However, Mr. Wright gave me enough material to respond to that I just let it be.  While I knew that it was unlikely, I also knew that it was certainly not impossible that I could be missing some polls from 2009 and thus I asked him for the first time to provide his source.  This week Mr. Wright is now claiming his source as nodice.ca and that his source this whole time has been not just 2009 polls but also some 2008 polls (presumably also from nodice.ca).

(makes Scooby-Doo “Ruh-roh” sound)

This is a big problem for Mr. Wright as nodice.ca contains nowhere even close to an exhaustive list of all polls.

The Paulitics Polling Resource and Wikipedia both documented a total 33 polls between the start of 2009 and when this whole episode blew up (two new polls have since been released, neither of which is by Ipsos Reid).  At only 12 polls, Nodice has less than half of all the polls conducted in 2009 and this is the source John Wright has been using (in addition to 2008 polls which I haven’t analysed once yet, but which I would be happy to take a look at.

Mr. Wright then states a complete and demonstrable falsehood.  He writes that

In the last of our 4 polls the NDP have been in the lower range (running 14-15 points) with EKOS and Harris Decima roughly the same and the others at the higher end. This is when Paulitics made the calculations. But just previous to that are 4 of our polls with the NDP running between 18-19 points. [emphasis added] (source)

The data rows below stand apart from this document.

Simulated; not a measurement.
{"material": "amorphous SiO₂/largely crystalline HfO₂ with an oxide layer of 75% Nb and 25% Ga", "family": "dipole layers between amorphous silica and largely crystalline hafnia", "design": {"dopant": "Ga", "codopant": "Nb", "share": 75}, "added_cations_1e14_per_cm2": {"Ga": 1.81, "Nb": 5.44}, "method": "Learned potentials made this structure. NEP89 quenched the two films, and PET-MAD relaxed them, and then, with every mass set to 25 u, melted the middle of the stack at 5000 K, held it at 3200 K for 4.5 ps, cooled it to 1400 K in 9 ps and then to 100 K, and relaxed it. r²SCAN at 500 eV (PAW, Γ point, dipole correction) then relaxed it for up to 12 steps, towards 0.12 eV/Å. Atoms tagged 0 stayed where the potentials put them, and those tagged 2 moved as one body. The undoped stacks' and crystalline oxides' values were calculated beforehand in the DFT code, with the same PAW files. A threshold shift is the vacuum step of a blank, which is the same stack with a layer of HfO₂, less this stack's.", "check_against_measurements": "This method missed its check: for six elements, differences between mean shifts were 0.32 V off, where 0.25 was allowed and predicting no change gives 0.44. That supports a large change's direction, and not its size. The other quantities are unchecked. No measured shift was compared for Ga. No measured shift was compared for Nb.", "limits": "There is no silicon channel, gate metal or fixed charge, and the layer was put at the interface by hand. The potentials have no explicit long-range electrostatics. PET-MAD's energies favour large dipoles more than r²SCAN's do, so it probably exaggerates differences between layers. The slab's free faces can set its gap. The melt's height is fixed by an assumed volume for each oxide, which the added thickness mostly repeats.", "note": "This is one small glass. Its step scatters from glass to glass by 0.6 to 1.2 V, depending on the layer, so only the mean of many is a prediction. A state's shares are as the DFT code divides it among the atoms, and another division would give other shares.", "zero_of_the_shifts": "The blank only adds HfO₂ to HfO₂, which should shift nothing, yet its vacuum step lies 0.26 ± 0.05 V from that of the stack with no layer, for an unknown cause. So the zero of these shifts is unsure by about that much, and those from the blank were mostly more negative than the measured ones. This layer's mean shift is negative from the blank and positive from the stack with no layer, so the calculation doesn't show which way it moves a threshold.", "threshold_shift_of_all_cells_V": {"mean": -0.053, "standard_error": 0.064, "cells": 125, "mean_from_the_stack_with_no_layer": 0.201}, "r2SCAN": {"vacuum_step_hafnia_less_silica_eV": -1.506, "slab_gap_eV": 3.55, "highest_filled_state_shares": {"O": 0.95, "Si": 0.0, "Hf": 0.05, "Nb": 0.0, "Ga": 0.0}, "lowest_empty_state_shares": {"O": 0.32, "Si": 0.0, "Hf": 0.02, "Nb": 0.65, "Ga": 0.0}, "threshold_shift_V": 0.084, "largest_force_left_eV_per_angstrom": 0.054, "dopants": {"Ga": {"effective_coordination_number": 3.96, "oxygen_bond_angstrom": 1.846, "share_of_its_oxygens_on_Si": 0.25, "share_of_its_oxygens_on_Hf": 0.25}, "Nb": {"effective_coordination_number": 3.92, "oxygen_bond_angstrom": 1.853, "share_of_its_oxygens_on_Si": 0.27, "share_of_its_oxygens_on_Hf": 0.32}}, "Si_O_Si_bridges": 42, "oxygens_on_one_Si": 12, "O_O_bonds": 0}, "structure_from_the_learned_potentials": {"cell_angstrom": [10.5, 10.5, 30.0], "elements": "O O Si O O O O O O Si Si O Si Si Si O O O Si O O O Si O O O Si Si O O Si O O O Si O Si O O Si O O O O O Si O Si O Si Si O O Si Si Si O O O O O Si O O O O Si Si O O O O Hf Hf O Hf O O Hf O Hf O O Hf Hf O Hf O Hf O O O O O O Hf O O O O O Hf O Hf O O Hf Hf O O Hf O O O O O O O O O Hf O O O O Hf O O Hf Hf Hf O O Hf O Hf Hf O O O O O Hf O Nb O O O O O O O O Ga Nb Ga O Nb O O O O Nb Nb Nb O O O O O", "tags": "10000100011111010100010000011110100100011101110110011100100100010010101011121212111122212122221111112211112121212221212212112212111122222222112211111111111111111111111111", "positions_angstrom": [[5.364, 4.411, 10.44], [2.27, 1.735, 8.644], [4.449, 5.534, 6.446], [8.019, 7.15, 5.454], [8.524, 3.012, 6.678], [10.175, 5.409, 10.631], [5.318, 6.712, 5.706], [0.569, 9.319, 8.894], [6.514, 10.289, 7.944], [2.541, 0.687, 9.86], [2.781, 7.35, 12.223], [5.844, 8.555, 9.982], [9.931, 6.885, 19.388], [0.14, 1.283, 11.56], [6.81, 8.898, 8.762], [5.648, 9.6, 15.998], [5.598, 1.404, 6.081], [8.328, 9.062, 9.395], [6.651, 0.181, 6.346], [6.735, 7.722, 7.652], [9.37, 0.597, 8.098], [6.705, 1.357, 11.655], [8.494, 4.187, 7.791], [1.124, 5.967, 8.569], [9.398, 8.479, 7.145], [2.342, 7.92, 7.423], [1.857, 1.486, 7.056], [9.396, 3.988, 10.443], [3.403, 1.087, 11.185], [7.958, 0.886, 14.291], [5.725, 3.802, 14.531], [7.057, 4.287, 8.491], [3.233, 3.138, 12.834], [2.818, 5.676, 6.352], [5.484, 4.293, 8.836], [8.46, 6.476, 14.666], [4.62, 2.615, 6.579], [8.17, 0.663, 5.909], [8.886, 5.684, 7.375], [5.829, 7.951, 11.488], [2.033, 8.387, 13.168], [2.992, 5.852, 12.894], [1.88, 10.378, 6.824], [4.272, 7.891, 11.897], [10.036, 2.733, 11.216], [1.196, 5.777, 10.181], [4.791, 5.529, 8.042], [2.332, 4.436, 12.449], [6.52, 6.486, 11.567], [1.972, 9.331, 8.058], [1.638, 6.504, 7.103], [7.924, 4.255, 11.1], [0.127, 5.915, 20.528], [6.478, 4.857, 11.562], [9.27, 1.555, 6.774], [6.573, 7.714, 6.032], [1.858, 7.094, 10.877], [0.367, 1.914, 6.497], [4.869, 4.063, 5.847], [3.281, 0.544, 13.906], [4.868, 2.918, 8.18], [9.285, 6.987, 6.492], [3.149, 9.836, 9.05], [5.977, 4.349, 13.019], [9.59, 3.572, 8.819], [6.321, 9.27, 5.559], [2.867, 1.552, 12.678], [9.541, 9.507, 8.401], [1.029, 0.573, 10.447], [3.066, 2.214, 6.259], [2.039, 4.513, 10.843], [0.346, 6.641, 6.101], [6.54, 7.06, 19.284], [6.636, 1.781, 19.017], [3.122, 8.42, 20.843], [3.115, 0.719, 23.009], [1.407, 2.852, 18.76], [8.365, 9.811, 22.53], [3.282, 7.002, 19.39], [6.613, 7.406, 24.543], [8.244, 9.691, 20.363], [7.13, 4.092, 15.335], [6.351, 1.554, 16.995], [4.89, 9.62, 20.47], [10.114, 5.967, 23.02], [3.111, 4.593, 24.494], [8.368, 3.302, 24.116], [4.923, 5.675, 18.851], [4.866, 8.554, 24.114], [6.519, 5.639, 20.854], [1.366, 7.083, 22.728], [4.863, 1.837, 22.723], [4.865, 7.085, 22.725], [3.112, 9.843, 24.477], [1.778, 8.247, 18.764], [8.187, 4.264, 20.31], [0.224, 10.398, 14.544], [3.035, 0.413, 20.807], [4.861, 8.222, 18.956], [10.353, 6.947, 17.816], [10.113, 7.405, 24.543], [3.115, 5.966, 23.02], [1.344, 0.363, 18.871], [3.078, 1.618, 19.032], [3.136, 3.065, 20.637], [10.15, 0.377, 20.814], [6.614, 5.969, 23.017], [1.387, 9.557, 20.41], [10.118, 2.152, 24.537], [1.229, 1.503, 12.748], [8.365, 8.557, 24.115], [1.974, 9.156, 16.044], [8.37, 4.561, 22.537], [1.369, 1.837, 22.718], [1.36, 9.808, 22.53], [6.626, 0.448, 20.866], [6.617, 9.849, 24.486], [3.198, 5.669, 20.948], [4.87, 9.81, 22.531], [10.119, 4.595, 24.494], [1.456, 4.247, 20.289], [3.115, 2.149, 24.543], [6.45, 3.101, 20.609], [8.353, 0.745, 19.028], [4.86, 4.559, 22.538], [4.864, 3.302, 24.118], [4.69, 4.582, 15.518], [6.615, 4.596, 24.488], [4.79, 4.266, 20.431], [3.738, 4.698, 17.249], [10.237, 1.663, 18.995], [3.52, 1.242, 16.916], [8.363, 7.086, 22.726], [10.117, 0.718, 23.01], [6.615, 2.155, 24.539], [1.365, 8.552, 24.115], [6.615, 0.72, 23.012], [3.117, 7.403, 24.546], [10.114, 9.847, 24.485], [8.366, 1.836, 22.724], [9.891, 1.459, 16.952], [4.895, 0.592, 19.072], [1.367, 3.301, 24.116], [1.365, 4.557, 22.535], [8.082, 5.538, 16.041], [6.691, 8.999, 12.408], [4.481, 3.227, 18.497], [0.981, 6.595, 15.362], [9.943, 8.372, 20.107], [9.412, 0.283, 11.905], [3.241, 6.792, 17.063], [8.626, 9.288, 16.121], [0.959, 4.331, 13.379], [7.029, 8.723, 16.823], [1.577, 7.629, 16.922], [1.951, 9.782, 14.291], [2.112, 4.057, 16.164], [0.769, 4.783, 15.215], [10.004, 3.276, 20.365], [8.457, 6.134, 19.335], [6.628, 8.376, 20.847], [9.724, 4.472, 16.198], [7.606, 0.196, 12.513], [9.311, 0.381, 15.56], [5.022, 0.908, 15.934], [5.364, 2.216, 14.53], [7.527, 8.786, 18.607], [6.956, 6.815, 17.05], [7.912, 3.379, 18.591], [2.218, 5.284, 18.709]]}, "structure_after_r2SCAN": {"cell_angstrom": [10.5, 10.5, 30.0], "elements": "O O Si O O O O O O Si Si O Si Si Si O O O Si O O O Si O O O Si Si O O Si O O O Si O Si O O Si O O O O O Si O Si O Si Si O O Si Si Si O O O O O Si O O O O Si Si O O O O Hf Hf O Hf O O Hf O Hf O O Hf Hf O Hf O Hf O O O O O O Hf O O O O O Hf O Hf O O Hf Hf O O Hf O O O O O O O O O Hf O O O O Hf O O Hf Hf Hf O O Hf O Hf Hf O O O O O Hf O Nb O O O O O O O O Ga Nb Ga O Nb O O O O Nb Nb Nb O O O O O", "tags": "10000100011111010100010000011110100100011101110110011100100100010010101011121212111122212122221111112211112121212221212212112212111122222222112211111111111111111111111111", "positions_angstrom": [[5.398, 4.423, 10.438], [2.27, 1.735, 8.644], [4.449, 5.534, 6.446], [8.019, 7.15, 5.454], [8.524, 3.012, 6.678], [10.281, 5.38, 10.659], [5.318, 6.712, 5.706], [0.569, 9.319, 8.894], [6.514, 10.289, 7.944], [2.598, 0.69, 9.843], [2.877, 7.336, 12.191], [5.838, 8.569, 9.971], [10.142, 6.814, 19.213], [0.246, 1.296, 11.56], [6.81, 8.898, 8.762], [5.892, 9.516, 15.774], [5.598, 1.404, 6.081], [8.328, 9.065, 9.396], [6.651, 0.181, 6.346], [6.735, 7.722, 7.652], [9.37, 0.597, 8.098], [6.835, 1.357, 11.619], [8.494, 4.187, 7.791], [1.124, 5.967, 8.569], [9.398, 8.479, 7.145], [2.342, 7.92, 7.423], [1.857, 1.486, 7.056], [9.467, 3.986, 10.435], [3.514, 1.099, 11.119], [8.058, 0.848, 14.254], [5.914, 3.773, 14.448], [7.057, 4.287, 8.491], [3.414, 3.141, 12.751], [2.818, 5.676, 6.352], [5.484, 4.293, 8.836], [8.741, 6.304, 14.57], [4.62, 2.615, 6.579], [8.17, 0.663, 5.909], [8.886, 5.684, 7.375], [5.897, 7.965, 11.473], [2.091, 8.362, 13.114], [3.122, 5.832, 12.826], [1.88, 10.378, 6.824], [4.361, 7.916, 11.93], [10.11, 2.724, 11.194], [1.281, 5.762, 10.168], [4.791, 5.529, 8.042], [2.488, 4.415, 12.361], [6.596, 6.505, 11.5], [1.972, 9.331, 8.058], [1.638, 6.504, 7.103], [7.998, 4.275, 11.056], [0.342, 5.841, 20.344], [6.56, 4.88, 11.504], [9.27, 1.555, 6.774], [6.573, 7.714, 6.032], [1.969, 7.074, 10.838], [0.367, 1.914, 6.497], [4.869, 4.063, 5.847], [3.435, 0.524, 13.809], [4.868, 2.918, 8.18], [9.285, 6.987, 6.492], [3.149, 9.836, 9.05], [6.129, 4.364, 12.964], [9.59, 3.572, 8.819], [6.321, 9.27, 5.559], [3.009, 1.565, 12.615], [9.541, 9.507, 8.401], [1.115, 0.538, 10.468], [3.066, 2.214, 6.259], [2.172, 4.497, 10.759], [0.346, 6.641, 6.101], [6.741, 6.994, 19.098], [6.857, 1.715, 18.855], [3.336, 8.351, 20.673], [3.336, 0.63, 22.819], [1.629, 2.777, 18.595], [8.586, 9.722, 22.34], [3.486, 6.945, 19.221], [6.834, 7.317, 24.354], [8.457, 9.616, 20.177], [7.319, 4.01, 15.263], [6.584, 1.455, 16.839], [5.106, 9.551, 20.287], [10.335, 5.878, 22.83], [3.332, 4.504, 24.304], [8.589, 3.213, 23.927], [5.125, 5.615, 18.676], [5.087, 8.465, 23.924], [6.728, 5.567, 20.664], [1.587, 6.994, 22.538], [5.084, 1.749, 22.534], [5.086, 6.996, 22.536], [3.334, 9.754, 24.287], [1.934, 8.134, 18.632], [8.398, 4.204, 20.128], [0.389, 10.43, 14.414], [3.25, 0.337, 20.62], [5.064, 8.16, 18.781], [10.532, 6.858, 17.632], [10.334, 7.316, 24.353], [3.336, 5.877, 22.83], [1.567, 0.284, 18.684], [3.296, 1.544, 18.851], [3.36, 2.992, 20.456], [10.376, 0.298, 20.635], [6.835, 5.88, 22.828], [1.599, 9.484, 20.226], [10.34, 2.064, 24.347], [1.371, 1.572, 12.704], [8.586, 8.468, 23.925], [2.104, 9.117, 15.939], [8.591, 4.472, 22.348], [1.59, 1.748, 22.528], [1.581, 9.72, 22.34], [6.842, 0.373, 20.683], [6.838, 9.76, 24.296], [3.415, 5.591, 20.76], [5.091, 9.721, 22.341], [10.34, 4.506, 24.305], [1.673, 4.167, 20.112], [3.336, 2.06, 24.354], [6.674, 3.029, 20.448], [8.575, 0.694, 18.871], [5.081, 4.47, 22.348], [5.085, 3.213, 23.929], [4.884, 4.586, 15.391], [6.836, 4.507, 24.298], [5.011, 4.193, 20.249], [3.922, 4.644, 17.102], [10.466, 1.592, 18.834], [3.764, 1.149, 16.753], [8.584, 6.997, 22.536], [10.338, 0.629, 22.821], [6.836, 2.067, 24.35], [1.586, 8.464, 23.925], [6.836, 0.631, 22.822], [3.338, 7.314, 24.356], [10.335, 9.758, 24.296], [8.587, 1.748, 22.534], [10.082, 1.425, 16.814], [5.117, 0.537, 18.914], [1.588, 3.213, 23.926], [1.586, 4.469, 22.345], [8.32, 5.417, 15.965], [6.79, 8.996, 12.372], [4.693, 3.171, 18.32], [1.207, 6.48, 15.239], [10.134, 8.295, 19.933], [9.532, 0.283, 11.908], [3.445, 6.752, 16.908], [8.89, 9.203, 16.005], [1.103, 4.279, 13.258], [7.254, 8.643, 16.628], [1.763, 7.552, 16.767], [2.1, 9.778, 14.205], [2.336, 3.926, 15.997], [0.96, 4.67, 15.104], [10.21, 3.208, 20.18], [8.665, 6.079, 19.168], [6.848, 8.3, 20.665], [9.954, 4.337, 16.136], [7.721, 0.181, 12.471], [9.476, 0.34, 15.449], [5.26, 0.827, 15.77], [5.533, 2.196, 14.42], [7.709, 8.749, 18.426], [7.178, 6.75, 16.896], [8.092, 3.35, 18.407], [2.409, 5.221, 18.532]]}, "run_times": ["melt and quench of 2 cells with the learned potential PET-MAD, 64 runs (170 atoms): 2,083 to 6,668 s each on 4 vCPUs (AMD EPYC, Intel Xeon).", "r²SCAN relaxation, 128 runs (170 atoms): 102 to 1,479 s each on 16 vCPUs (AMD EPYC, Intel Xeon).", "HSE06 single point, 4 runs (170 atoms): 487 to 857 s each on 16 vCPUs (AMD EPYC, Intel Xeon)."]}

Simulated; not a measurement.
{"title": "Selective deposition: binding and first reactions of MoO₂Br₂ [dibromodioxomolybdenum] on β-Si₃N₄(0001) with 6.0 OH and 6.0 NH per nm²", "notation": "A star marks what is bound to the surface.", "series": [{"series": "Selective deposition: MoO₂Br₂ [dibromodioxomolybdenum] on each surface", "what_changes": "the surface"}, {"series": "Selective deposition: each precursor on β-Si₃N₄(0001) with 6.0 OH and 6.0 NH per nm²", "what_changes": "the precursor"}], "method": {"slab": "The slab was cut from the bulk crystal, with five atomic planes. Its lowest layers are held at the bulk's places, and their cut bonds are capped with H. Its top was annealed with the learned potential PET-MAD-S 1.6, and r²SCAN+rVV10 then chose among several forms. For this record DFT relaxed all but the 60 held atoms of the slab's 150 (Si₄₅N₆₀H₃₆O₉), in a periodic cell of 13.16 by 13.16 Å at 120° (1.50 nm²) that is 27.5 Å high.", "dft": "Plane-wave PAW DFT, with a cutoff of 540 eV (around which the plane waves fade out), the Γ point alone, Gaussian smearing of 0.01 eV and a dipole correction. Each gas is one molecule in a box, at the same cutoff. Structures were converged on r²SCAN+rVV10's own forces, to 0.03 eV/Å unless a doubt says otherwise, by our optimiser, in which a learned potential only chooses the next point. Each energy is then a single point with a search for lower electronic states, magnetic ones included. The values in HSE06-D3(BJ), optB88-vdW, rev-vdW-DF2 and ωB97M-V are such single points on r²SCAN+rVV10's structures, and not those methods' own minima or saddles. ωB97M-V was run only where r²SCAN+rVV10 gives the slab a gap of over 1.2 eV in all the states concerned.", "search_for_poses": "Poses of the whole molecule were proposed by the learned potential PET-MAD-S 1.6.0 and another learned potential, from 208 starts and by brief heating. DFT relaxed 7 of the lowest. The bound state is the lowest that stayed whole, of those and of the reactions' own starts, and a lower one may exist.", "search_for_reactions": "The sorts of reaction were chosen by rule, from the molecule's groups and the face's sites. Each was searched with the potential PET-MAD (PET-MAD-S 1.6, learned from r²SCAN without spin), with D3(BJ) added, from many docked starts at a few sites of each kind and from the lowest poses, by climbing from half-made bonds and by driving them. A second search with a 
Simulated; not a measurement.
{"formula": "AgCoIrO6", "space_group": "P-31c", "property": "relaxed structure and formation energy", "method": {"name": "r²SCAN+U (U = 2.3 eV on Co)", "program": "our DFT code", "known_error": "On oxides and halides with a U in our tests, it missed measured formation enthalpies by 0.03 eV per atom and volumes by 1% on average. Its competing phases and elements may have used any of our builds. Put on one zero, their energies agreed within 0.13 meV per atom in nine of ten, but about one magnetic run in fifty ended in another state."}, "notes": ["A learned potential took the relaxation's first steps, and DFT finished it. No distortion of lower symmetry was looked for, except any that an order of spins or orbitals brings, so the crystal may be unstable against one.", "The values with spin–orbit coupling rest on a further run, with no atom moved and the spins started along c. All the others leave it out. In our tests on six compounds, our DFT code and VASP differed by 0.01 eV per atom on average in the coupling's effect on the formation energy.", "The hull is built from a list of measured and predicted phases of these elements, in the same method. Most of those were relaxed by a learned potential and then loosely by DFT, which in a few left the potential's cell as it was.", "The energies of the metals with a U, and of O₂, F₂ and Cl₂, each have a shift that is fitted to measured formation enthalpies.", "The states at the Fermi level are averaged over about 0.1 eV.", "The formation energy is relative to fcc Ag, Co's fitted energy, fcc Ir and O₂'s fitted energy.", "Our list of phases has no other structure of this formula, so none was compared.", "The magnetic orders were compared without spin–orbit coupling, which is strong on Ir, and can change which is lowest.", "r²SCAN+U can choose the wrong magnetic order, or give one to a crystal that really has none."], "caution": "Some of these results are doubtful; see the notes after them.", "structure": {"cell": {"a": 4.995, "c": 9.121}, "sites": [["Ag", "2b", 0, 0, 0], ["Co", "2c", "1/3", "2/3", 0.25], ["Ir", "2d", "2/3", "1/3", 0.25], ["O", "12i", 0.0034, 0.3752, 0.1362]], "relaxed_in": "r²SCAN+U (U = 2.3 eV on Co)", "before_relaxation": {"source": "a calculated one from the Alexandria database", "space_group": "P-31c", "cell": {"a": 5.061, "c": 9.342}, "sites": [["Ag", "2b", 0, 0, 0], ["Co", "2c", "1/3", "2/3", 0.25], ["Ir", "2d", "2/3", "1/3", 0.25], ["O", "12i", 0.0046, 0.3777, 0.1377]]}}, "values": {"formation_energy_eV_per_atom": -0.684, "energy_above_hull_meV_per_atom": 89, "band_gap_eV": 0.0, "states_at_fermi_level_per_eV_per_atom": 0.46, "unenhanced_sommerfeld_coefficient_mJ_per_K2_per_mol_of_atoms": 1.09, "density_g_per_cm3": 7.67, "volume_Å3_per_atom": 10.95, "magnetic_order": "antiferromagnetic", "kind_of_order_is_decided_in_this_method": false, "net_moment_μB_per_formula_unit": 0.0, "formation_energy_with_spin_orbit_eV_per_atom": -0.696, "band_gap_with_spin_orbit_eV": 0.0, "states_at_fermi_level_with_spin_orbit_per_eV_per_atom": 0.48, "dimensions_of_bonding": 3, "is_polar": false, "nearest_neighbours_Å": {"Co–O": 1.87, "Ir–O": 1.9, "Ag–O": 2.24}, "neighbours": {"Ag": "6 O at 2.24 Å [AgO₆ octahedron]", "Co": "6 O at 1.87 Å [CoO₆ octahedron, angles 81 to 95°]", "Ir": "6 O at 1.90 Å [IrO₆ octahedron, angles 80 to 95°]", "O": "1 Co at 1.87 Å, 1 Ir at 1.90 Å (Co–O–Ir 100°) and 1 Ag at 2.24 Å"}, "shortest_distances_of_other_pairs_Å": {"Co–Ir": 2.88, "Ag–Co": 3.68, "Ag–Ir": 3.68}, "lowest_mixture_of_other_formulas": [{"formula": "CoIrO4", "space_group": "I4_1md", "share_of_atoms": 0.333, "formation_energy_eV_per_atom": -1.057, "structure_is_from": "Alexandria"}, {"formula": "Ag2Ir2O7", "space_group": "Fd-3m", "share_of_atoms": 0.306, "formation_energy_eV_per_atom": -0.694, "structure_is_from": "Alexandria"}, {"formula": "AgCoO2", "space_group": "P6_3/mmc", "share_of_atoms": 0.222, "formation_energy_eV_per_atom": -0.935, "structure_is_from": "the Materials Project"}, {"formula": "O2", "share_of_atoms": 0.139}], "energy_above_that_mixture_meV_per_atom": 89}, "notes_on_the_results": {"notes": ["Through its 6 O, Ag shares corners with 6 Co and 6 Ir. Through its 6 O, Co shares edges with 3 Ir, and corners with 6 Ag. Through its 6 O, Ir shares edges with 3 Co, and corners with 6 Ag.", "The magnetic order is undecided, since the lowest states are too close to rank with confidence.", "In its magnetic order, a distortion shifts atoms by up to 0.02 Å, which is averaged out in the structure that is given.", "Occupations of the d shells' natural orbitals, out of 1 for each spin, with U = 2.3 eV on Co: Co, majority 0.99, 0.96, 0.94, 0.37, 0.36 and minority 0.98, 0.95, 0.94, 0.37 × 2.", "The crystal comes out as a metal with its U, which suits insulators: a U favours moments, and an order of charges or orbitals that would open a gap can be missed."]}, "run_times": {"relaxation_and_ground_state": ["The learned potential PET-OMat, first guess at the structure, which DFT may not use (18 atoms): 8 s on 4 vCPUs (AMD EPYC).", "Our DFT code, r²SCAN+U single point, 25 runs (18 atoms): from 14 s (144 k-points, light settings) to 70 s (48 k-points, spin-polarised) on 4 vCPUs (Intel Xeon), summing to 15 min.", "Our DFT code, r²SCAN+U single point, 20 runs (spin-polarised): from 10 s (18 atoms, 144 k-points, light settings) to 6.1 min (36 atoms, 300 k-points) on 16 vCPUs, summing to 21 min.", "Our DFT code, r²SCAN+U search for the lowest filling of the orbitals, 2 runs (18 atoms, spin-polarised, light settings): 1.8 min (18 k-points) and 15 min (12 k-points) on 4 vCPUs (Intel Xeon).", "Our DFT code, r²SCAN+U relaxation, 7 runs (spin-polarised): from 16 s (18 atoms, 256 k-points, 6 steps) to 3.3 min (36 atoms, 90 k-points, 10 steps) on 16 vCPUs, summing to 13 min.", "Our DFT code, r²SCAN+U single point with band energies (36 atoms, 300 k-points, bands at 197 k-points, spin-polarised): 2.3 min on 16 vCPUs (AMD EPYC).", "Our DFT code, r²SCAN+U single point with density of states (36 atoms, 54 k-points, 432-point k-mesh for the density of states, spin-polarised): 60 s on 16 vCPUs (AMD EPYC).", "Our DFT code, r²SCAN+U+SOC single point with density of states (36 atoms, 54 k-points, 432-point k-mesh for the density of states): 6.2 min on 16 vCPUs (Intel Xeon).", "Together these used 14 vCPU-hours."]}}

Below is a list of the last four polls Ipsos Reid released in 2008.  See for yourself if the last four of Ipsos’s 2008 polls all have the NDP “running between 18-19 points”

Last four Ipsos Reid polls, 2008

If anybody is interested in seeing for themselves, the published sources for these four polls can be found here, here, here and here.  Furthermore, the October 9th, 2008 Ipsos Reid poll, even though it shows the NDP at 18 percent is actually still an outlier because it comes directly before a Nanos, Angus and Ekos trifecta of polls which put the NDP at an average of 20%; and it came on the same day as Segma poll which put the NDP at 21%, a Nanos poll which put the NDP at 22%, and an Ekos poll which put the NDP at 19% (source).

Finally, Mr. Wright again attempts to reiterate his claim that taking the unweighted averages of several unevenly-weighted averages is not problemmatic despite multiple, solid, irrefutable proofs to the contrary.  Mr. Wright also attempts to argue that his method of calculating averages is “perfectly legit and pretty much what the original author [i.e. me, Paul] did with his handful of polls in his charts.” (source)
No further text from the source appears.